Concept

Bill of materials

Summary
A bill of materials or product structure (sometimes bill of material, BOM or associated list) is a list of the raw materials, sub-assemblies, intermediate assemblies, sub-components, parts, and the quantities of each needed to manufacture an end product. A BOM may be used for communication between manufacturing partners or confined to a single manufacturing plant. A bill of materials is often tied to a production order whose issuance may generate reservations for components in the bill of materials that are in stock and requisitions for components that are not in stock. There are two types of bill materials. A BOM can define products as they are designed (engineering bill of materials), as they are ordered (sales bill of materials), as they are built (manufacturing bill of materials), or as they are maintained (service bill of materials). The different types depend on the business need and use for which they are intended.

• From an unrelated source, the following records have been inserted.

First-principles data

crystal; space group; theory; result; observed
BaZr(BO3)2; R-3; DFT-r2SCAN; "pressure derivative of the highest zone-centre vibrational frequency 7.17 cm⁻¹ per GPa; Gruneisen parameter of the highest-frequency Gamma-point phonon 0.48; pressure coefficient of the highest-frequency Raman mode 7.17 cm⁻¹ per GPa; min. mode Gruneisen parameter at Γ (wavenumbers over 50 cm⁻¹) -2.27; bulk modulus from hydrostatic compression 84 GPa; highest Γ-point phonon frequency without LO–TO splitting 1254 1/cm"; -
calcite-type CO3Zn; -; DFT-r2SCAN; "pressure derivative of the highest zone-centre vibrational frequency 4.74 cm⁻¹ per GPa; Gruneisen parameter of the highest-frequency Gamma-point phonon 0.44; ∂ω/∂P (highest-energy Raman-active phonon) 4.74 cm⁻¹ per GPa; min. mode Gruneisen parameter at Γ (wavenumbers over 50 cm⁻¹) -0.04; bulk modulus from hydrostatic compression 131 GPa; highest Γ-point phonon frequency without LO–TO splitting 1417 1/cm"; highest zone-centre phonon = 1408 cm⁻¹ (powder, Raman)
N4RaV2; I4/mmm, #139; DFT-r2SCAN; "pressure derivative of the highest zone-centre vibrational frequency 4.54 cm⁻¹ per GPa; Gruneisen parameter of the highest-frequency Gamma-point phonon 0.52; pressure coefficient of the highest-frequency Raman mode 4.54 cm⁻¹ per GPa; bulk modulus from hydrostatic compression 121 GPa; highest Γ-point phonon frequency without LO–TO splitting 1060 1/cm"; -
CsCuNa2O2; Pnnm, #58; DFT-r2SCAN; "pressure derivative of the highest zone-centre vibrational frequency 8.71 cm⁻¹ per GPa; Gruneisen parameter of the highest-frequency Gamma-point phonon 0.49; pressure coefficient of the highest-frequency Raman mode 9.36 cm⁻¹ per GPa; min. mode Gruneisen parameter at Γ (wavenumbers over 50 cm⁻¹) -0.57; bulk modulus from hydrostatic compression 36 GPa; highest Γ-point phonon frequency without LO–TO splitting 647 1/cm"; -
LuZnAsO; R-3m; DFT-r2SCAN; "pressure derivative of the highest zone-centre vibrational frequency 2.93 cm⁻¹ per GPa; Gruneisen parameter of the highest-frequency Gamma-point phonon 0.62; pressure coefficient of the highest-frequency Raman mode 2.93 cm⁻¹ per GPa; min. mode Gruneisen parameter at Γ (wavenumbers over 50 cm⁻¹) 0.42; bulk modulus from hydrostatic compression 103 GPa; highest Γ-point phonon frequency without LO–TO splitting 489 1/cm"; -
CdInLaPt2; I-4m2, #119; DFT-r2SCAN; "pressure derivative of the highest zone-centre vibrational frequency 3.32 cm⁻¹ per GPa; Gruneisen parameter of the highest-frequency Gamma-point phonon 2.17; pressure coefficient of the highest-frequency Raman mode 3.32 cm⁻¹ per GPa; min. mode Gruneisen parameter at Γ (wavenumbers over 50 cm⁻¹) 1.96; bulk modulus from hydrostatic compression 104 GPa"; -
CaZrO3; R3c; DFT-r2SCAN; "pressure derivative of the highest zone-centre vibrational frequency 5.56 cm⁻¹ per GPa; Gruneisen parameter of the highest-frequency Gamma-point phonon 1.10; pressure coefficient of the highest-frequency Raman mode 6.31 cm⁻¹ per GPa; min. mode Gruneisen parameter at Γ (wavenumbers over 50 cm⁻¹) 0.13; bulk modulus from hydrostatic compression 152 GPa; highest Γ-point phonon frequency without LO–TO splitting 769 1/cm"; -
t-O2Zr; -; DFT-r2SCAN; "pressure derivative of the highest zone-centre vibrational frequency 5.03 cm⁻¹ per GPa; Gruneisen parameter of the highest-frequency Gamma-point phonon 1.42; pressure coefficient of the highest-frequency Raman mode 3.35 cm⁻¹ per GPa; min. mode Gruneisen parameter at Γ (wavenumbers over 50 cm⁻¹) -1.67; bulk modulus from hydrostatic compression 182 GPa; highest Γ-point phonon frequency without LO–TO splitting 647 1/cm"; highest zone-centre phonon = 648 cm⁻¹ (tetragonal, powder, Raman spectroscopy)
BaF3Li; Pm-3m, #221; DFT-r2SCAN; "pressure derivative of the highest zone-centre vibrational frequency 9.34 cm⁻¹ per GPa; Gruneisen parameter of the highest-frequency Gamma-point phonon 1.97; min. mode Gruneisen parameter at Γ (wavenumbers over 50 cm⁻¹) 1.20; bulk modulus from hydrostatic compression 80 GPa; highest Γ-point phonon frequency without LO–TO splitting 380 1/cm"; -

DFT (r2SCAN) run on cubic TiS2 (Fd-3m) finished: reflectance at 589 nm = 44.24 %, refractive index at 589 nm = 2.486, extinction coefficient at 589 nm = 2.384, refractive index at 193 nm = 0.971, extinction coefficient at 193 nm = 1.778; vs lab value: TiS2 (P-3m1): refractive index = 3.79 (at 589 nm, only one index listed)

In process industries, the BOM is also known as the formula, recipe, or ingredients list. The phrase "bill of material" (or "BOM") is frequently used by engineers attributively to refer not to the literal bill, but to the current production configuration of a product, to distinguish it from modified or improved versions under study or in test. Sometimes the term "pseudo-bill of materials" or "pseudo-BOM" is used to refer to a more flexible or simplified version. Often a place-holder part number is used to represent a group of related (usually standard) parts that have common attributes and are interchangeable in the context of this BOM. In electronics, the BOM represents the list of components used on the printed wiring board or printed circuit board. Once the design of the circuit is completed, the BOM list is passed on to the PCB layout engineer as well as the component engineer who will procure the components required for the design. BOMs are of hierarchical nature, with the top level representing the finished product which may be a sub-assembly or a completed item.